The client has a lot of field people, who have yahoo email accounts. The web hosting service the client’s domain is on subscribes to spamcop. And among the million or so email yahoo emailers is a spammer.
So, spamcop blacklists one of the Yahoo email servers, effectively shutting down communication between my client and the field people. Server blacklisting is effective when aimed at an organization, but in the case of Yahoo, or Google, or any one of the large concentation email servers out there, it fails. It punishes thousands, even millions, of people because of the misdeeds of one, hardly an efficient measure.

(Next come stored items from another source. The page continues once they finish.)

Relaxed structures: P6/mmm TaB2(0001) on F-43m InP(111)B

7 cells of TaB2(0001) on 4 of InP(111)B, with [1-540] along [10-1]; the film is strained by +2.1% and +2.1% in the plane and −1.2% along its normal. The learned potential PET-MAD placed the film on the substrate, for up to three pairs of terminations. DFT then relaxed up to 6 Å on each side of the interface, with the rest of the substrate held and the rest of the film rigid, and the same atoms of each slab alone.

The interface (56 B, 28 In, 28 P and 28 Ta atoms), relaxed in r2SCAN+rVV10:
140
Lattice="8.3241 0 0 -4.162 7.2089 0 0 0 50.4" pbc="T T F"
P -2.079 6.01 7.281
In -2.077 3.839 8.849
In -3.952 7.098 8.855
In -0.203 7.091 8.856
P 6.247 1.202 9.439
In 2.088 3.614 9.74
P 2.087 1.191 10.03
P -0.014 4.817 10.03
P 4.189 4.822 10.031
In 6.242 1.203 12.219
In 2.081 1.203 12.555
In 0.002 4.806 12.555
In 4.161 4.806 12.556
P 0 2.403 13.315
P 4.162 2.403 13.315
P -2.081 6.007 13.315
P 2.081 6.007 13.315
In 0 2.403 15.864
In 4.162 2.403 15.864
In -2.081 6.007 15.864
In 2.081 6.007 15.864
P 0 0 16.714
P 4.162 0 16.714
P -2.081 3.604 16.714
P 2.081 3.604 16.714
In 0 0 19.262
In 4.162 0 19.262
In -2.081 3.604 19.262
In 2.081 3.604 19.262
P 2.081 1.202 20.112
P 6.243 1.202 20.112
P 0 4.806 20.112
P 4.162 4.806 20.112
In 2.081 1.202 22.661
In 6.243 1.202 22.661
In 0 4.806 22.661
In 4.162 4.806 22.661
P 0 2.403 23.51
P 4.162 2.403 23.51
P -2.081 6.007 23.51
P 2.081 6.007 23.51
In -0.043 2.392 26.033
In -2.053 5.973 26.028
In 4.069 2.429 26.14
In 2.097 6.011 26.063
P 6.213 3.588 26.945
P -4.098 7.196 26.891
P 0.005 7.195 26.871
P 1.949 3.638 26.955
In 0.106 6.685 29.345
In 1.141 3.791 29.396
In -3.601 7.181 29.378
In -1.877 3.651 29.466
P 6.467 0.912 29.982
P 2.889 1.657 30.034
P 3.705 4.718 30.049
Ta 4.742 1.22 31.814
Ta -0.616 2.262 31.815
Ta 0.004 5.316 31.81
Ta 3.026 6.419 31.821
Ta 1.841 0.243 31.874
Ta 2.462 3.324 31.862
Ta 5.34 4.367 31.93
B 1.206 6.742 33.333
B 0.012 0.571 33.369
B 6.562 0.919 33.393
B 2.978 1.592 33.41
B 1.197 1.936 33.355
B 5.973 2.618 33.356
B 4.189 2.953 33.385
B 0.623 3.665 33.358
B -1.151 3.98 33.372
B 3.587 4.687 33.43
B 1.803 5.045 33.355
B -1.748 5.709 33.374
B 4.765 6.054 33.382
B -0.557 7.068 33.364
Ta 1.792 0.212 35.028
Ta 4.77 1.247 35.025
Ta -0.565 2.281 35.035
Ta 2.385 3.308 35.031
Ta 5.382 4.331 35.03
Ta 0.028 5.375 35.027
Ta 2.985 6.406 35.026
B 0.019 0.562 36.643
B 6.559 0.905 36.643
B 2.992 1.592 36.643
B 1.208 1.935 36.643
B 5.965 2.622 36.643
B 4.181 2.965 36.643
B 0.614 3.652 36.643
B -1.17 3.995 36.643
B 3.586 4.681 36.643
B 1.803 5.025 36.643
B -1.765 5.711 36.643
B 4.776 6.054 36.643
B 1.208 6.741 36.643
B -0.576 7.084 36.643
Ta 1.803 0.219 38.278
Ta 4.776 1.249 38.278
Ta -0.576 2.278 38.278
Ta 2.397 3.308 38.278
Ta 5.37 4.338 38.278
Ta 0.019 5.368 38.278
Ta 2.992 6.398 38.278
B 0.018 0.561 39.895
B 6.559 0.905 39.894
B 2.991 1.591 39.895
B 1.208 1.935 39.894
B 5.964 2.621 39.895
B 4.181 2.964 39.894
B 0.612 3.651 39.895
B -1.171 3.994 39.894
B 3.585 4.681 39.895
B 1.802 5.024 39.894
B -1.766 5.711 39.895
B 4.775 6.054 39.894
B 1.207 6.74 39.895
B -0.576 7.084 39.894
Ta 1.803 0.215 41.505
Ta 4.775 1.245 41.505
Ta -0.576 2.275 41.505
Ta 2.397 3.305 41.505
Ta 5.37 4.335 41.505
Ta 0.019 5.365 41.505
Ta 2.992 6.394 41.505
B 0.019 0.559 43.106
B 6.561 0.904 43.106
B 2.992 1.589 43.106
B 1.21 1.934 43.106
B 5.965 2.619 43.106
B 4.183 2.964 43.106
B 0.614 3.648 43.106
B -1.169 3.994 43.106
B 3.587 4.678 43.106
B 1.804 5.024 43.106
B -1.764 5.708 43.106
B 4.777 6.053 43.106
B 1.209 6.738 43.106
B -0.574 7.083 43.106

The strained slab of P6/mmm TaB2(0001) alone (56 B and 28 Ta atoms), relaxed in r2SCAN+rVV10:
84
Lattice="8.3241 0 0 -4.162 7.2089 0 0 0 25.6" pbc="T T F"
Ta 1.795 0.198 7.229
Ta 4.768 1.228 7.229
Ta -0.583 2.258 7.229
Ta 2.39 3.288 7.229
Ta 5.363 4.318 7.229
Ta 0.011 5.348 7.229
Ta 2.984 6.377 7.229
B 0.008 0.542 8.702
B 6.555 0.884 8.702
B 2.981 1.572 8.702
B 1.204 1.914 8.702
B 5.954 2.602 8.702
B 4.177 2.944 8.702
B 0.603 3.632 8.702
B -1.174 3.974 8.702
B 3.575 4.662 8.702
B 1.799 5.003 8.702
B -1.776 5.691 8.702
B 4.772 6.033 8.702
B 1.197 6.721 8.702
B -0.58 7.063 8.702
Ta 1.795 0.198 10.364
Ta 4.768 1.228 10.364
Ta -0.583 2.258 10.364
Ta 2.39 3.288 10.364
Ta 5.363 4.317 10.364
Ta 0.012 5.347 10.364
Ta 2.984 6.377 10.364
B 0.012 0.541 11.984
B 6.552 0.885 11.984
B 2.985 1.571 11.984
B 1.201 1.915 11.984
B 5.957 2.601 11.984
B 4.174 2.945 11.984
B 0.606 3.631 11.984
B -1.177 3.974 11.984
B 3.579 4.661 11.984
B 1.795 5.004 11.984
B -1.772 5.691 11.984
B 4.768 6.034 11.984
B 1.201 6.721 11.984
B -0.583 7.064 11.984
Ta 1.795 0.198 13.619
Ta 4.768 1.228 13.619
Ta -0.583 2.258 13.619
Ta 2.39 3.288 13.619
Ta 5.363 4.318 13.619
Ta 0.012 5.347 13.619
Ta 2.985 6.377 13.619
B 0.011 0.541 15.235
B 6.552 0.884 15.235
B 2.983 1.571 15.235
B 1.2 1.914 15.235
B 5.956 2.601 15.235
B 4.173 2.944 15.235
B 0.605 3.63 15.235
B -1.178 3.974 15.235
B 3.578 4.66 15.235
B 1.795 5.003 15.235
B -1.773 5.69 15.235
B 4.768 6.033 15.235
B 1.2 6.72 15.235
B -0.583 7.063 15.235
Ta 1.795 0.195 16.846
Ta 4.768 1.225 16.846
Ta -0.583 2.255 16.846
Ta 2.39 3.284 16.846
Ta 5.363 4.314 16.846
Ta 0.011 5.344 16.846
Ta 2.984 6.374 16.846
B 0.012 0.538 18.446
B 6.554 0.884 18.447
B 2.985 1.568 18.446
B 1.202 1.914 18.447
B 5.958 2.598 18.446
B 4.175 2.943 18.447
B 0.607 3.628 18.446
B -1.176 3.973 18.447
B 3.58 4.658 18.446
B 1.797 5.003 18.447
B -1.772 5.688 18.446
B 4.77 6.033 18.447
B 1.201 6.717 18.446
B -0.581 7.063 18.447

Yes, I’m familiar with the contention that this sort of “death penalty” is meant to be sure hosts police their customers. But it’s hogwash, pure and simple. If we start with the assumption that a company can predict with 99.999% accuracy whether a potential customer is a spammer (completely bogus, I’d expect a number far less than 90% to be more likely) that still means that one customer in 100,000 will get misdiagnosed. Which is still enough to keep a server like Yahoo or Google blacklisted forever.
Remember, the spammer doesn’t care if the server gets blackisted; he just moves on to another server. It’s only the poor suckers who have built a contact list based on that email address that get burned. It’s like nuking Kabul to get bin Laden; you kill lots of innocent bystanders while the real target slips away, laughing.
Yes, spam is a problem. But so is this. Yes, if they hang ’em all, they’ll get the guilty. But before you applaud, think: that means they’re going to hang you, too.